President Emmanuel Macron is in denial. Addressing the French on Thursday night, he blamed everyone but himself for the collapse of the Michel Barnier government: an unholy alliance of far left and far right had conspired to defeat the centre.
It’s a deceitful account. It is not the left, but Barnier and Macron’s parliamentary bloc who entered alliance with the far right.
The rejected budget continued the discredited policies Macron has championed throughout his presidency. It cut social and healthcare spending, promised job losses and attacked pensions. The French voted against all this in the summer.
The parallels in Britain are striking. Britain’s first-past-the-post election did not deliver a hung parliament, but a proportional system would have done.
The “centre” was rejected, with Labour and the Conservatives receiving their lowest combined vote share in a century. Labour were less popular at the last election than at any stage of Jeremy Corbyn’s leadership, but they have still managed to become more unpopular since. One poll this week put them in third place, behind both the Tories and Reform UK.
Reform is surging. The far-right threat so obvious in France applies in Britain too. As Trademark Belfast’s Stiofan O Nuaillain told the TUC’s anti-racism conference on Wednesday, we have four years to beat the far right.
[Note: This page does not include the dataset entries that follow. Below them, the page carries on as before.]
GGA-PBE predicts that lutetium tantalate (LuTaO4) in P4/nbm has a magnetic moment of 0.00 μ_B/atom.
r²SCAN predicts that ZnAlPS in R3 has a magnetic moment of 0.00 μ_B/atom.
r²SCAN predicts that CeReB4 in Pbam has a magnetic moment of 0.00 μ_B/atom.
r²SCAN predicts that AlSnSr in P3m1 has a magnetic moment of 0.00 μ_B/atom.
HSE predicts that Na2CuCdF7 in Imma has a magnetic moment of 0.00 μ_B/atom.
GGA-PBEsol gives sodium ozonide (NaO3) in Imm2 a magnetic moment of 0.00 μ_B/atom.
GGA-PBE predicts that α-As2BaZn2 has a magnetic moment of 0.00 μ_B/atom.
HSE predicts that CaPb2F6 in P-62m has a magnetic moment of 0.00 μ_B/atom.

We ran HSE on Ba3Y (Cmmm, no. 65) and found that its energy of formation is 0.20 eV/atom. When WTiMoS6 (P3m1, no. 156) is calculated with GGA-PBEsol (remark: doubtful: it includes the strain energy of another functional's geometry), the energy of formation is -1.10 eV/atom. When MgTiZn (P4/nmm, no. 129) is calculated with MACE-MPA-0 (machine-learned potential) (remark: doubtful: it relaxed to a cell whose proportions differ from the given one's by over 8%), the energy of formation is -0.11 eV/atom. When Pd7Ga (Fm-3m, no. 225) is calculated with rev-vdW-DF2 (remark: doubtful: it includes the strain energy of another functional's geometry), the energy of formation is -0.22 eV/atom. When In6P3As2Sb (P3m1) is calculated with GGA-PBEsol, the energy of formation is -0.15 eV/atom. When Ag2ZnPbTe4 (I-4, no. 82) is calculated with N12, the energy of formation is -0.11 eV/atom. We ran PET-OMAD-S (machine-learned potential) on Mg2AgGaTe4 (I-42m, no. 121) and found that its energy of formation is -0.51 eV/atom. When LaAg4In (F-43m, no. 216) is calculated with MACE-MPA-0 (machine-learned potential), the energy of formation is -0.27 eV/atom. When LiZn3 (P6_3/mmc, no. 194) is calculated with r²SCAN, the energy of formation is -0.16 eV/atom. We ran GAM on Pt5Ga (Cmmm, no. 65) and found that its energy of formation is -0.36 eV/atom. When CuTeF6 (Fm-3m, no. 225) is calculated with GGA-PBEsol, the energy of formation is -1.83 eV/atom. When Nb6NiGa (Pm-3, no. 200) is calculated with PET-OMat-S (machine-learned potential), the energy of formation is -0.13 eV/atom.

O Nuallain pointed out that the key to far-right success has been presenting itself as the alternative to the status quo.
In France, Marine Le Pen’s ability to do that has been held back by a combative left. The left resisted the familiar guilt-tripping by liberals claiming they had to line up behind the system to stop the fascists: they understood that this simply helps the far right monopolise public anger.
The NPF alliance denied Le Pen the majority so many had predicted. They did so by presenting a plan to break with the status quo, but to the left.
Britain’s labour movement should aim at the same thing. The far right will make the running politically until the left offers a real alternative.
The Labour government as it stands does not. It is allowing energy bills to rise further, refusing to tax wealth and continuing to allow the private sector to wreak havoc across essential services.
Keir Starmer’s bland relaunch doesn’t change any of that. Pressure for a real relaunch must come from the labour movement.
It could start with one immediate demand that would signal a far bigger shift than anything Starmer said this week.
Thames Water is collapsing under the weight of debt loaded onto it by irresponsible privateers in order to funnel huge sums out to shareholders. Its investors’ latest bailout comes with a middle finger raised to the British people, as they warn none of this money may be used to pay the fines it has incurred for recklessly polluting our waterways.
Meanwhile, water execs insist the funds to modernise the infrastructure they have let go to rack and ruin will only be available if we can guarantee them still greater shareholder returns, funded through higher bills.
Nationalise it. Hardly any other country has a privatised water supply. The public support public ownership, and since we have to pay to dig reservoirs and fix pipes anyway, we may as well spare ourselves the built-in cost of ensuring fat profits for the crooks who created this mess.
It would be a dramatic and popular statement of intent, showing the sense of purpose that eludes this government. Starmer isn’t listening: but if trade unions and Labour MPs want to keep Kemi Badenoch and Nigel Farage out of power, they need to find a way to make him.